Staff, Software Engineer

Walmart · Retail · Sunnyvale, CA

Staff Software Engineer to design and build enterprise-scale Marketplace platforms supporting Seller Risk. This role is backend-heavy, with strong expectations for Java-based distributed systems, while also providing technical leadership for React-based front-end applications. You will operate as a senior technical leader, driving architecture, system design, and engineering excellence across the full stack. Responsibilities include designing and building highly scalable backend microservices using Java and Spring Boot, architecting and implementing real-time event-driven systems using Apache Kafka, and developing and optimizing large-scale batch and streaming data pipelines using Apache Spark. The role requires strong ownership, deep system thinking, and the ability to design for high throughput, low latency, and extreme reliability.

What you'd actually do

Design and build highly scalable backend microservices using Java and Spring Boot.
Architect and implement real-time event-driven systems using Apache Kafka.

※ ※ ※

Exercise brief: From the job posting for a Staff Software Engineer, list every quality that the role requires the ability to "design for".

Stored data:
※ ※ ※

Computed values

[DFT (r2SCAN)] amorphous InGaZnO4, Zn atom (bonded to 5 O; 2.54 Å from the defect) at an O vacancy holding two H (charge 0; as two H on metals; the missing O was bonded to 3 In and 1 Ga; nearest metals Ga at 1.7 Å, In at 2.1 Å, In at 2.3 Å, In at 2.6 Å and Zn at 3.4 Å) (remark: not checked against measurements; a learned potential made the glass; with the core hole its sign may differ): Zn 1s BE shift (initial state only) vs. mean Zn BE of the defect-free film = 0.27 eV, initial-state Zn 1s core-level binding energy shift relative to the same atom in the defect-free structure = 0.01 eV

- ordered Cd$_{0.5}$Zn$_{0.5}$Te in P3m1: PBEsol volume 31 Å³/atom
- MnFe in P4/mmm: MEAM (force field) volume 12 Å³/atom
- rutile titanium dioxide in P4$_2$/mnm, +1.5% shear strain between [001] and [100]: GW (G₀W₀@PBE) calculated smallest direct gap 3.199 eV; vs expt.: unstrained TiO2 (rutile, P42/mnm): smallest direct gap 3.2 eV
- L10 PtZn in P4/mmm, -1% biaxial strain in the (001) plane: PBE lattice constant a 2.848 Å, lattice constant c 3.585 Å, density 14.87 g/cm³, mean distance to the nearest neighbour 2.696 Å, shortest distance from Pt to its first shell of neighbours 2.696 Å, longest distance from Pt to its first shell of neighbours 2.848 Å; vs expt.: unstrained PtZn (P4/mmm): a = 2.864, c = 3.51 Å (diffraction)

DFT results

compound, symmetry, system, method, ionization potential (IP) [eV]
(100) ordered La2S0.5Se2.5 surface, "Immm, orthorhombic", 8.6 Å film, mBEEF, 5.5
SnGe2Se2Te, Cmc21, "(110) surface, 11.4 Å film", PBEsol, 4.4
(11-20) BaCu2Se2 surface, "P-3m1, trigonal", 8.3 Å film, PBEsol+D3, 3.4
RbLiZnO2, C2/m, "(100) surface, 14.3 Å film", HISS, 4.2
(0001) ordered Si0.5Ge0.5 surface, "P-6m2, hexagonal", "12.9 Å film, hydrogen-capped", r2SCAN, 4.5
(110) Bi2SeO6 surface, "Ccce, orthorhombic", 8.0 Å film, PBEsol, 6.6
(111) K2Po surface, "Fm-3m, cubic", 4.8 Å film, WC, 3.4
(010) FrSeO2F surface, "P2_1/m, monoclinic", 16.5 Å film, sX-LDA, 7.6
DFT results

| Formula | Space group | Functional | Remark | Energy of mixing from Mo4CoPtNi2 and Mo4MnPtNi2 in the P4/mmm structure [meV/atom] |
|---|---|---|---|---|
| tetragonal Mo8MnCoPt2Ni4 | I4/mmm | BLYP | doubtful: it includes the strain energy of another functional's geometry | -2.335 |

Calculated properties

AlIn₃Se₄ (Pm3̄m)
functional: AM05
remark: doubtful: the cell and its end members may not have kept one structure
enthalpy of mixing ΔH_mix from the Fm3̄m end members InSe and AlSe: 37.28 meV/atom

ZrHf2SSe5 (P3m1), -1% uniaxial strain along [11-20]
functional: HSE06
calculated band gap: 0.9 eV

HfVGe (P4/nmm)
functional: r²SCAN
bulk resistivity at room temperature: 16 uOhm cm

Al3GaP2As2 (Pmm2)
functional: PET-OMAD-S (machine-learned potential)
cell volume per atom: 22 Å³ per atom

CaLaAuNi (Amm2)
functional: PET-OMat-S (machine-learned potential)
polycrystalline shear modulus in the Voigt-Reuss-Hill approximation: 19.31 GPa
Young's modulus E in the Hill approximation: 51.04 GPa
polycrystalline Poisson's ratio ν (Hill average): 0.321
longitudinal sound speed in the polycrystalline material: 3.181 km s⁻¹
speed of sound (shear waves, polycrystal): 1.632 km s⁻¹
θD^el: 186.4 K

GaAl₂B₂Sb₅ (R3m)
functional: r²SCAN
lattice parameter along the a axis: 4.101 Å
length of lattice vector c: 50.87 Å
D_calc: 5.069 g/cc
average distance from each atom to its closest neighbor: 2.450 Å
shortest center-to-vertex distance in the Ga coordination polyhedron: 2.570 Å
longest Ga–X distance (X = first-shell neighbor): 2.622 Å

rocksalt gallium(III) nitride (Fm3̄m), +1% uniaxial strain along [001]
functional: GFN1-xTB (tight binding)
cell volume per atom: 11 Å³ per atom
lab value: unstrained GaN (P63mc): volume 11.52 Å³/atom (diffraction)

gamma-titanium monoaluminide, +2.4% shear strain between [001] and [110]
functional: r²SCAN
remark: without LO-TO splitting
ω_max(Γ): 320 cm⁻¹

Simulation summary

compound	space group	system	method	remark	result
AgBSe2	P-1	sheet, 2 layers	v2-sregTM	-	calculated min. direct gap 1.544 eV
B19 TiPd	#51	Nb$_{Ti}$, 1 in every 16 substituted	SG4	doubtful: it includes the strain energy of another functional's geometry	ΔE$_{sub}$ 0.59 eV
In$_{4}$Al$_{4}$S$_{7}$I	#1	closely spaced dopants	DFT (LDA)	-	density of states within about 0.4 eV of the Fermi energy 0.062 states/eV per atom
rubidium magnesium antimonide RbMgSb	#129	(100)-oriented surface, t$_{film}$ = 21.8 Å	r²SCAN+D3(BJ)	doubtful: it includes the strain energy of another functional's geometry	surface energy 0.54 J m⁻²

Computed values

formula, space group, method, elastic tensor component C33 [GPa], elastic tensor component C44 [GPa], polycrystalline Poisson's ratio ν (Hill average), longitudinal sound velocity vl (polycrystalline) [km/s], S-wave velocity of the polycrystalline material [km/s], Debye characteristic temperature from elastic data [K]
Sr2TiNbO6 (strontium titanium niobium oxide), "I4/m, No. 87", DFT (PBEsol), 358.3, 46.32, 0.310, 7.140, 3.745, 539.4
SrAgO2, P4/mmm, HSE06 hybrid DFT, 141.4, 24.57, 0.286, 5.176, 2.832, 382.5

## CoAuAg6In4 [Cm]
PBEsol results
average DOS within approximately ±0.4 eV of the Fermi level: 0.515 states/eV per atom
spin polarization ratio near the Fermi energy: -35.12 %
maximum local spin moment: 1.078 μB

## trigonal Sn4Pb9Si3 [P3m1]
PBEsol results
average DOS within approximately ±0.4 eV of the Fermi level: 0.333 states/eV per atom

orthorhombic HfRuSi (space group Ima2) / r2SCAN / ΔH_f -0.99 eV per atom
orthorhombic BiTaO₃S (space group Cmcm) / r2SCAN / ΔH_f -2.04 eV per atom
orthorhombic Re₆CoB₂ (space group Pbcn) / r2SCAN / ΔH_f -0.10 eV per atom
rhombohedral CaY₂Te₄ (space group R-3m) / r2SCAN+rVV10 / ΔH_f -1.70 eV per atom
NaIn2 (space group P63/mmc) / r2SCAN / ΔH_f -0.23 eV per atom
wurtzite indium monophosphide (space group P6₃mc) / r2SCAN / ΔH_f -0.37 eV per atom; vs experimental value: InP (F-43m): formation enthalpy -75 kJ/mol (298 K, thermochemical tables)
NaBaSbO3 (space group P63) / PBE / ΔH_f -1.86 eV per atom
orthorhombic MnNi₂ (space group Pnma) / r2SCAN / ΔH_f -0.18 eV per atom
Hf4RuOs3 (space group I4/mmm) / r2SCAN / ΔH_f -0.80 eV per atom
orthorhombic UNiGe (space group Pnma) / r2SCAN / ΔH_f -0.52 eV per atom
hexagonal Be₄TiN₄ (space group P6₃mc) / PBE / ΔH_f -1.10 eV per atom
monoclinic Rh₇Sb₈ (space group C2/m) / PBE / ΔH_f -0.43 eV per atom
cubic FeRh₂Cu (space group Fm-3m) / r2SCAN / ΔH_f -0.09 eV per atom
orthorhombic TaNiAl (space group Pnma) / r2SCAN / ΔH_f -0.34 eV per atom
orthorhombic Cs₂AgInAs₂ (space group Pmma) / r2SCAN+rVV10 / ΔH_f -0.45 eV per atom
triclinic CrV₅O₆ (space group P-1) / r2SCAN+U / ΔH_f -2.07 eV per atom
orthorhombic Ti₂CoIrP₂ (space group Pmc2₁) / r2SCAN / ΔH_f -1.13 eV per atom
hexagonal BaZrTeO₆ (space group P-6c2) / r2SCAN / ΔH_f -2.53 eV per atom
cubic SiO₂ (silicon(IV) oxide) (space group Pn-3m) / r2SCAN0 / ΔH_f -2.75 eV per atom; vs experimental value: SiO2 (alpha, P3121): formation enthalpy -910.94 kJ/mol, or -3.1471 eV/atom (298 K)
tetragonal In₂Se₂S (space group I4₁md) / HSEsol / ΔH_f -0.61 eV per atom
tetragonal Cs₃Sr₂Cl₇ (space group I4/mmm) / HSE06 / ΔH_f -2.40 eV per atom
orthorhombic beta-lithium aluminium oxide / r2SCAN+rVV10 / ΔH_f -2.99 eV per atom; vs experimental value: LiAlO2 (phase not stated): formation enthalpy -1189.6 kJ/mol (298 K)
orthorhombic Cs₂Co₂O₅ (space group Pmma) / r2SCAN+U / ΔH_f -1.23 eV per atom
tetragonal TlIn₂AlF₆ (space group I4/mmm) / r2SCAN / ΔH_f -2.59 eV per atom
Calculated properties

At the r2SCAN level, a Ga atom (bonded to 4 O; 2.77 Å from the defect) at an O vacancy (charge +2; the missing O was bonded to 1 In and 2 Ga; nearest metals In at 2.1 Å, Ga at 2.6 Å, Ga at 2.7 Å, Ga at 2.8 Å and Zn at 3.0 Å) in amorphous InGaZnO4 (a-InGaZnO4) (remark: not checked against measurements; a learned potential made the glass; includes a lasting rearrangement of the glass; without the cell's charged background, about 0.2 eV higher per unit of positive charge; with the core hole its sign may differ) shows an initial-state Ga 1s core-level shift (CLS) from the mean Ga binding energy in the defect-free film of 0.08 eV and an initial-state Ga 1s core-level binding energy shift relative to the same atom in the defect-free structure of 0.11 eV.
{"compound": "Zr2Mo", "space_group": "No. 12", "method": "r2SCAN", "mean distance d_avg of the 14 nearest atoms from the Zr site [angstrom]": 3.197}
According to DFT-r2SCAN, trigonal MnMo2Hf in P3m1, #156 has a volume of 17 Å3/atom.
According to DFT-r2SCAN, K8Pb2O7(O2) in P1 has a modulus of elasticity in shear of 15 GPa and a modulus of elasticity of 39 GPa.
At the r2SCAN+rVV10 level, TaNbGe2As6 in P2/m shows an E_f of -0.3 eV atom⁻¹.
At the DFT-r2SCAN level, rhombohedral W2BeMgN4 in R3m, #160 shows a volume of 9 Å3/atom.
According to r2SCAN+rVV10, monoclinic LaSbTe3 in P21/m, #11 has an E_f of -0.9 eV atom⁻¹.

※ ※ ※

Exercise solution: High throughput, low latency, and extreme reliability.